2. The X-Files (1993-2002, 2016)
Few shows tackled both the “creature of the week” and the conspiracy theorist angles as well as this show. David Duchovny and Gillian Anderson are such powerhouses as Mulder and Scully, respectively, that the series began to decline when they left the cast. Despite the presence of a film in the interim, The X-Files only truly returned when its two stars slipped back into their iconic roles for this year’s revival. It is hopefully the first of many batches of episodes that will see the two investigators looking into aliens and other extra-terrestrial and paranormal happenings.
3. Stargate SG-1 (1997-2007)
The 1994 film after which this show is named may not have set the box office afire, but it developed enough of a cult following to justify a TV adaptation. This series — set about a year after its source material — creates a universe that is far more expansive than what was up on the big-screen. It took a similar approach as Buffy the Vampire Slayer in building a larger mythos off of a single film. Stargate SG-1 helped the franchise blow up into multiple shows and other multimedia projects, and remains among the longest-running sci-fi shows ever.
4. Firefly (2002)
Though most of the entries on this list were on the air for multiple seasons, this Joss Whedon fan favorite barely got through its first season. Regardless, Browncoats everywhere have embraced its distinct mythology and the show’s seamless blend of sci-fi and Western motifs. Stars like Nathan Fillion and Morena Baccarin have gone on to lead fruitful careers, and the 2005 film, Serenity helped to give some sense of closure to the show.
5. Battlestar Galactica (2004-2009)
Ronald D. Moore helped to revamp the 1978 Glen A. Larson TV series into something more modern, and it worked like gangbusters. Loaded with social and political commentary, the new Battlestar Galactica is a cornucopia of gifted performances, impressive visual effects sequences, and detailed writing that made it an instant classic among sci-fi fans and critics circles. The success of this show is perhaps the single biggest roadblock in the planned big-screen reboot, since no one wants to envision the story any other way.

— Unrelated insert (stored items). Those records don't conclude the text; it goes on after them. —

Computed values

crystal  space group  case  functional  remark  result  experimental value
monoclinic C1 Ge1 Si3 Sn5  Cm, monoclinic  pressure: 1.5 GPa  r²SCAN  -  density of states within about 0.2 eV of the Fermi level 0.047 states/eV per atom  -
orthorhombic Cu5 Ta1  Cmmm, orthorhombic  -  GGA-PBEsol  -  density of states within about 0.2 eV of the Fermi level 0.623 states/eV per atom; shear modulus (Hill average) 50.41 GPa; Young's modulus (Hill average) 138.1 GPa; Poisson's ratio (Hill average) 0.370; longitudinal speed of sound in a polycrystal 4.713 km/s; transverse speed of sound in a polycrystal 2.142 km/s  -
CuPt4Al5  P4/m  -  PET-MAD-S 1.6 (machine-learned potential)  doubtful: it relaxed to a cell whose proportions differ from the given one's by over 8%  elastic constant C44 76.10 GPa; Poisson's ratio (Hill average) 0.371; longitudinal speed of sound in a polycrystal 4.272 km/s; transverse speed of sound in a polycrystal 1.934 km/s; elastic Debye temperature 268.1 K  -
trigonal O6 S1 Sn1 Sr1  P312, trigonal  -  r2SCAN+rVV10  -  hole mass (harmonic mean over directions) 4.402 m_e  -
orthorhombic Ti1 V1 W2  Cmmm, orthorhombic  -  r²SCAN  -  density of states within about 0.2 eV of the Fermi level 1.123 states/eV per atom; mean Fermi velocity 3.685 10⁵ m/s; Drude plasma energy (mean over directions) 6.351 eV; resistivity times mean free path, ρλ (mean over directions) 6.368 10⁻¹⁶ Ω m²  -
cubic Cu2 Pb1 Y1  Fm-3m, cubic  -  GGA-PBEsol  -  volume 18.4 Å³/atom  -
rhombohedral Ge2 Si1 Sn1  R3m, rhombohedral  (0001) plane strained biaxially by +1.5%  rev-vdW-DF2  -  volume 26.3 Å³/atom  -
KMgAuSe2  P2/c  -  optB88-vdW  -  formation energy -1.00 eV/atom  -
rhombohedral Cd1 Se3 Te1 Zn3  R3m, rhombohedral  in the unit cell of MgZn3Se3Te  r²SCAN  -  computed band gap 1.09 eV  -
orthorhombic Cu2 Hg1 Se2 Te2 Ti1  Fmm2, orthorhombic  -  AM05  -  density of states within about 0.2 eV of the Fermi level 0.124 states/eV per atom  -
rhombohedral Cl6 Pb1 Pd1  R-3m, rhombohedral  -  GW (G₀W₀@r2SCAN)  -  computed band gap 2.57 eV  -
monoclinic S3 Zr1  P2_1/m, monoclinic  uniaxial strain ∥ [010]: +3%, transverse dimensions constant  DFT-LDA  -  computed band gap 1.11 eV  unstrained S3 Zr1 (ZrSe3 type, P21/m): optical gap = 2.2 eV (optical absorption)
cubic Ge1 O8 Zr3  P-43m, cubic  -  GGA-PBEsol  -  lowest optical phonon at the zone centre (negative if imaginary) 149.8 cm⁻¹  -
tetragonal Au1 Ba1 Ga1 Zn2  I4mm, tetragonal  -  HSE  -  density of states within about 0.2 eV of the Fermi level 0.460 states/eV per atom  -
monoclinic Cu10 In1 Sn1  C2/m, monoclinic  -  PET-MAD-S 1.6 (machine-learned potential)  without LO-TO splitting  highest zone-center phonon 230 cm-1  -
trigonal C4 Ge2 Hf1 Ti1  P3m1, trigonal  -  PBEsol+DMFT  -  largest lasting moment of a d shell in the paramagnet 0.033 μB; largest instantaneous moment of a d shell 1.451 μB  -
WC-type NbN  -  pressure: 2.5 GPa  GGA-PBEsol  without LO-TO splitting  highest zone-center phonon 557 cm-1  -
monoclinic Al2 Ga1 N2 P1  Cm, monoclinic  -  PET-MAD-S 1.6 (machine-learned potential)  -  lowest optical phonon at the zone centre (negative if imaginary) 174.4 cm⁻¹  -
tetragonal Au1 Cu3 Pd2  P4/mmm, tetragonal  -  SCAN  -  computed band gap 0.00 eV  -
cubic Sb4 Sn1 Y3  Pm-3m, cubic  -  HSE  -  density of states within about 0.4 eV of the Fermi level 0.206 states/eV per atom  -
ZrMo2O8  Pmn21  +0.8% biaxial strain in the (001) plane  r²SCAN  -  lattice constant a 5.956 Å; lattice constant b 7.399 Å; lattice constant c 9.146 Å; density 3.387 g/cm³; mean distance to the nearest neighbour 1.783 Å; shortest distance from O to its first shell of neighbours 1.690 Å  ZrMo2O8 (Pmn21): a = 5.879, b = 7.329, c = 9.13 Å (295 K, powder X-ray diffraction, on the paper's own axes); unstrained ZrMo2O8 (phase not stated): density = 3.9 g/cm³
tetragonal In2 Ni1 Pd1  P4/mmm, tetragonal  -  PET-OMat-S (machine-learned potential)  -  elastic constant C44 52.10 GPa; Poisson's ratio (Hill average) 0.361; longitudinal speed of sound in a polycrystal 3.995 km/s; transverse speed of sound in a polycrystal 1.864 km/s; elastic Debye temperature 243.3 K  -
C15 YbCo2  -  (001) plane strained biaxially by +1%  SevenNet-0 (machine-learned potential)  -  energy relative to the unstrained cell 0.070 meV/atom; mean in-plane stress, positive in tension 0.125 GPa  -
orthorhombic F6 N1 O2 V1  Cmmm, orthorhombic  -  rVV10  doubtful  electron effective mass 7.33 m_e  -
SrAuCuSi2  I-4m2  +1.6% uniaxial strain along [001]  r²SCAN  -  volume 18.7 Å³/atom  -
Se1 Zn1  -  pressure: 2 GPa  HSE  without LO-TO splitting  highest zone-center phonon 214 cm-1  Se1 Zn1 (zincblende, F-43m) at ambient pressure: highest zone-centre phonon = 207 cm⁻¹ (Raman scattering)
BaZn2SiGe  Imm2  -  r²SCAN  -  density 5.765 g/cm³; mean distance to the nearest neighbour 2.754 Å; lattice constant a 4.457 Å; lattice constant b 4.529 Å; lattice constant c 10.53 Å; mean distance from the Si site to its 4 nearest neighbours 2.603 Å  -
trigonal Hf1 S3 Se1 Ti1  P3m1, trigonal  -  r2SCAN+rVV10  -  density 5.136 g/cm³; mean distance to the nearest neighbour 2.503 Å; lattice constant a 3.562 Å; lattice constant c 11.82 Å; mean distance from the Ti site to its 6 nearest neighbours 2.505 Å  -
rhombohedral Cu3 In4  R-3m, rhombohedral  -  OFR2  doubtful: it includes the strain energy of another functional's geometry  formation energy 0.05 eV/atom  -
monoclinic As1 Bi2 Ge2 Mg2 P1  C2, monoclinic  -  vdW-DF-cx  -  formation energy -0.04 eV/atom  -
tetragonal As1 La1 P1 Rh2  I4mm, tetragonal  -  GGA-PBEsol  -  lowest optical phonon at the zone centre (negative if imaginary) 104.2 cm⁻¹; resistivity from phonons at 300 K (in the basal plane) 99.66 μΩ cm; resistivity from phonons at 300 K (along c) 51.85 μΩ cm; electron-phonon coupling constant λ 1.355; electrons' mean free path at 300 K 1.972 nm  -
chalcopyrite-type CuPN2  -  -  GGA-PBEsol  without LO-TO splitting  highest zone-center phonon 981 cm-1  -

6. Orphan Black (2013-present)
Star Tatiana Maslany recently won an Emmy for her standout work on this sci-fi series, in which she plays a group of clones. The premise raises interesting questions about the morality of cloning itself, identity, and many other larger issues through the prism of the sci-fi story it’s trying to tell. This past summer, Orphan Black was renewed for a fifth and final season. We can only assume that its place in the canon of great sci-fi shows will be cemented in the months ahead.